§ **Exercise objective**
Reproduce the entire listing below exactly.

BEGIN Supplied information

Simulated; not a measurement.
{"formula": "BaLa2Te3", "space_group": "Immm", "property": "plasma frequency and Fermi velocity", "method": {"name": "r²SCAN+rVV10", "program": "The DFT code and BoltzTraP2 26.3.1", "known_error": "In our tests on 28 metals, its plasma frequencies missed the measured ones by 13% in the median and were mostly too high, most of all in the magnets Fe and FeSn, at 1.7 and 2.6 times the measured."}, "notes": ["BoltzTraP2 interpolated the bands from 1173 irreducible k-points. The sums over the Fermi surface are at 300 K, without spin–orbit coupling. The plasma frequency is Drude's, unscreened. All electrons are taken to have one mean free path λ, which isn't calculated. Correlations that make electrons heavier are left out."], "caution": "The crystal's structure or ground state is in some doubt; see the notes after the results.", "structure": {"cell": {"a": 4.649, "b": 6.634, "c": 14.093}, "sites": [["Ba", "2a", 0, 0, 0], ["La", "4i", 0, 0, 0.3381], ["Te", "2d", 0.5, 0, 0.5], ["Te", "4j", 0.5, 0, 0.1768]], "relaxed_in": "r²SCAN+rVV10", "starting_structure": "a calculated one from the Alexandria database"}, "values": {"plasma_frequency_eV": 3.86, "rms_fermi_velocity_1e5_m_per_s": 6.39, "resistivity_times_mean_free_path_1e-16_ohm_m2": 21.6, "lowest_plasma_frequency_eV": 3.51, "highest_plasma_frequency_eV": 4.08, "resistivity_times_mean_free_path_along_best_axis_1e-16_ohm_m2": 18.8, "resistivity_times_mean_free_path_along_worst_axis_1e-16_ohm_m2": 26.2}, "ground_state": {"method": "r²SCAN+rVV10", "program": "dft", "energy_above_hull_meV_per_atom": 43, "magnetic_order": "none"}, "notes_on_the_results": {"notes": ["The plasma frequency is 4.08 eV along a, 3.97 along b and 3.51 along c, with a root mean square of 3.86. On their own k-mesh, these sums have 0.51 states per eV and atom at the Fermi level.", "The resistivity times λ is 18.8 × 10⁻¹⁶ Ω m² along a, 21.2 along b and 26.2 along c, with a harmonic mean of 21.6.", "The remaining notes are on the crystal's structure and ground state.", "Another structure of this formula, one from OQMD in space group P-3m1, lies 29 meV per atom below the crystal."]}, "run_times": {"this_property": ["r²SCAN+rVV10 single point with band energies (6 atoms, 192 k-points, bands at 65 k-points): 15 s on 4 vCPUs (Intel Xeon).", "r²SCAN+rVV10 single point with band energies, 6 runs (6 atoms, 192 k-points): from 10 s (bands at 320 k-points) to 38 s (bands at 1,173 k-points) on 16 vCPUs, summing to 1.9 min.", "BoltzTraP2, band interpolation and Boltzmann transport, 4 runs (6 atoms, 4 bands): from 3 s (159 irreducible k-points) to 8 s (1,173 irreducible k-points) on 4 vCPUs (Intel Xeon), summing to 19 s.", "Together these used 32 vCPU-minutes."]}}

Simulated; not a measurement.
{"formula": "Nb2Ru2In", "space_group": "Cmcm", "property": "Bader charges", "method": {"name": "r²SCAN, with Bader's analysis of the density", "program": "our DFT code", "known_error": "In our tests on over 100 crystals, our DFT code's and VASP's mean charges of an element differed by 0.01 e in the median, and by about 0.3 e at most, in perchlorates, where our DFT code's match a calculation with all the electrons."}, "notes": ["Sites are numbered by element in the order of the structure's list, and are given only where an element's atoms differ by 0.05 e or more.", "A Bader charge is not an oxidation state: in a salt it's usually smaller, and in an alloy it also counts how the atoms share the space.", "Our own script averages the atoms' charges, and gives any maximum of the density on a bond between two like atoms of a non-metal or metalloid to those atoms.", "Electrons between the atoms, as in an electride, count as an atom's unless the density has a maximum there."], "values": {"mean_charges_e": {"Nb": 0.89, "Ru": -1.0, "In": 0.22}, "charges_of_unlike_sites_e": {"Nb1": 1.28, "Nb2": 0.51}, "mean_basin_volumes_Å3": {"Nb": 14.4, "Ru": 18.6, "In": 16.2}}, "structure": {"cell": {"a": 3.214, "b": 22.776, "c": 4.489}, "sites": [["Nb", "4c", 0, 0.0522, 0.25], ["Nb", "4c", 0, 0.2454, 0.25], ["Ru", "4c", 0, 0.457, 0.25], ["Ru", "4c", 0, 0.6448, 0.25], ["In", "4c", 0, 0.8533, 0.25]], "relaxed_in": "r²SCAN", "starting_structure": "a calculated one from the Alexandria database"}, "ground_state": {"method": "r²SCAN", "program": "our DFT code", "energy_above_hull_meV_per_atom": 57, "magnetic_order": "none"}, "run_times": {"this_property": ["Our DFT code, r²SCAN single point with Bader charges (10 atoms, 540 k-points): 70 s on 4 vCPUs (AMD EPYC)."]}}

END Supplied information

§ **Result of the exercise**
Simulated; not a measurement.
{"formula": "BaLa2Te3", "space_group": "Immm", "property": "plasma frequency and Fermi velocity", "method": {"name": "r²SCAN+rVV10", "program": "The DFT code and BoltzTraP2 26.3.1", "known_error": "In our tests on 28 metals, its plasma frequencies missed the measured ones by 13% in the median and were mostly too high, most of all in the magnets Fe and FeSn, at 1.7 and 2.6 times the measured."}, "notes": ["BoltzTraP2 interpolated the bands from 1173 irreducible k-points. The sums over the Fermi surface are at 300 K, without spin–orbit coupling. The plasma frequency is Drude's, unscreened. All electrons are taken to have one mean free path λ, which isn't calculated. Correlations that make electrons heavier are left out."], "caution": "The crystal's structure or ground state is in some doubt; see the notes after the results.", "structure": {"cell": {"a": 4.649, "b": 6.634, "c": 14.093}, "sites": [["Ba", "2a", 0, 0, 0], ["La", "4i", 0, 0, 0.3381], ["Te", "2d", 0.5, 0, 0.5], ["Te", "4j", 0.5, 0, 0.1768]], "relaxed_in": "r²SCAN+rVV10", "starting_structure": "a calculated one from the Alexandria database"}, "values": {"plasma_frequency_eV": 3.86, "rms_fermi_velocity_1e5_m_per_s": 6.39, "resistivity_times_mean_free_path_1e-16_ohm_m2": 21.6, "lowest_plasma_frequency_eV": 3.51, "highest_plasma_frequency_eV": 4.08, "resistivity_times_mean_free_path_along_best_axis_1e-16_ohm_m2": 18.8, "resistivity_times_mean_free_path_along_worst_axis_1e-16_ohm_m2": 26.2}, "ground_state": {"method": "r²SCAN+rVV10", "program": "dft", "energy_above_hull_meV_per_atom": 43, "magnetic_order": "none"}, "notes_on_the_results": {"notes": ["The plasma frequency is 4.08 eV along a, 3.97 along b and 3.51 along c, with a root mean square of 3.86. On their own k-mesh, these sums have 0.51 states per eV and atom at the Fermi level.", "The resistivity times λ is 18.8 × 10⁻¹⁶ Ω m² along a, 21.2 along b and 26.2 along c, with a harmonic mean of 21.6.", "The remaining notes are on the crystal's structure and ground state.", "Another structure of this formula, one from OQMD in space group P-3m1, lies 29 meV per atom below the crystal."]}, "run_times": {"this_property": ["r²SCAN+rVV10 single point with band energies (6 atoms, 192 k-points, bands at 65 k-points): 15 s on 4 vCPUs (Intel Xeon).", "r²SCAN+rVV10 single point with band energies, 6 runs (6 atoms, 192 k-points): from 10 s (bands at 320 k-points) to 38 s (bands at 1,173 k-points) on 16 vCPUs, summing to 1.9 min.", "BoltzTraP2, band interpolation and Boltzmann transport, 4 runs (6 atoms, 4 bands): from 3 s (159 irreducible k-points) to 8 s (1,173 irreducible k-points) on 4 vCPUs (Intel Xeon), summing to 19 s.", "Together these used 32 vCPU-minutes."]}}

Simulated; not a measurement.
{"formula": "Nb2Ru2In", "space_group": "Cmcm", "property": "Bader charges", "method": {"name": "r²SCAN, with Bader's analysis of the density", "program": "our DFT code", "known_error": "In our tests on over 100 crystals, our DFT code's and VASP's mean charges of an element differed by 0.01 e in the median, and by about 0.3 e at most, in perchlorates, where our DFT code's match a calculation with all the electrons."}, "notes": ["Sites are numbered by element in the order of the structure's list, and are given only where an element's atoms differ by 0.05 e or more.", "A Bader charge is not an oxidation state: in a salt it's usually smaller, and in an alloy it also counts how the atoms share the space.", "Our own script averages the atoms' charges, and gives any maximum of the density on a bond between two like atoms of a non-metal or metalloid to those atoms.", "Electrons between the atoms, as in an electride, count as an atom's unless the density has a maximum there."], "values": {"mean_charges_e": {"Nb": 0.89, "Ru": -1.0, "In": 0.22}, "charges_of_unlike_sites_e": {"Nb1": 1.28, "Nb2": 0.51}, "mean_basin_volumes_Å3": {"Nb": 14.4, "Ru": 18.6, "In": 16.2}}, "structure": {"cell": {"a": 3.214, "b": 22.776, "c": 4.489}, "sites": [["Nb", "4c", 0, 0.0522, 0.25], ["Nb", "4c", 0, 0.2454, 0.25], ["Ru", "4c", 0, 0.457, 0.25], ["Ru", "4c", 0, 0.6448, 0.25], ["In", "4c", 0, 0.8533, 0.25]], "relaxed_in": "r²SCAN", "starting_structure": "a calculated one from the Alexandria database"}, "ground_state": {"method": "r²SCAN", "program": "our DFT code", "energy_above_hull_meV_per_atom": 57, "magnetic_order": "none"}, "run_times": {"this_property": ["Our DFT code, r²SCAN single point with Bader charges (10 atoms, 540 k-points): 70 s on 4 vCPUs (AMD EPYC)."]}}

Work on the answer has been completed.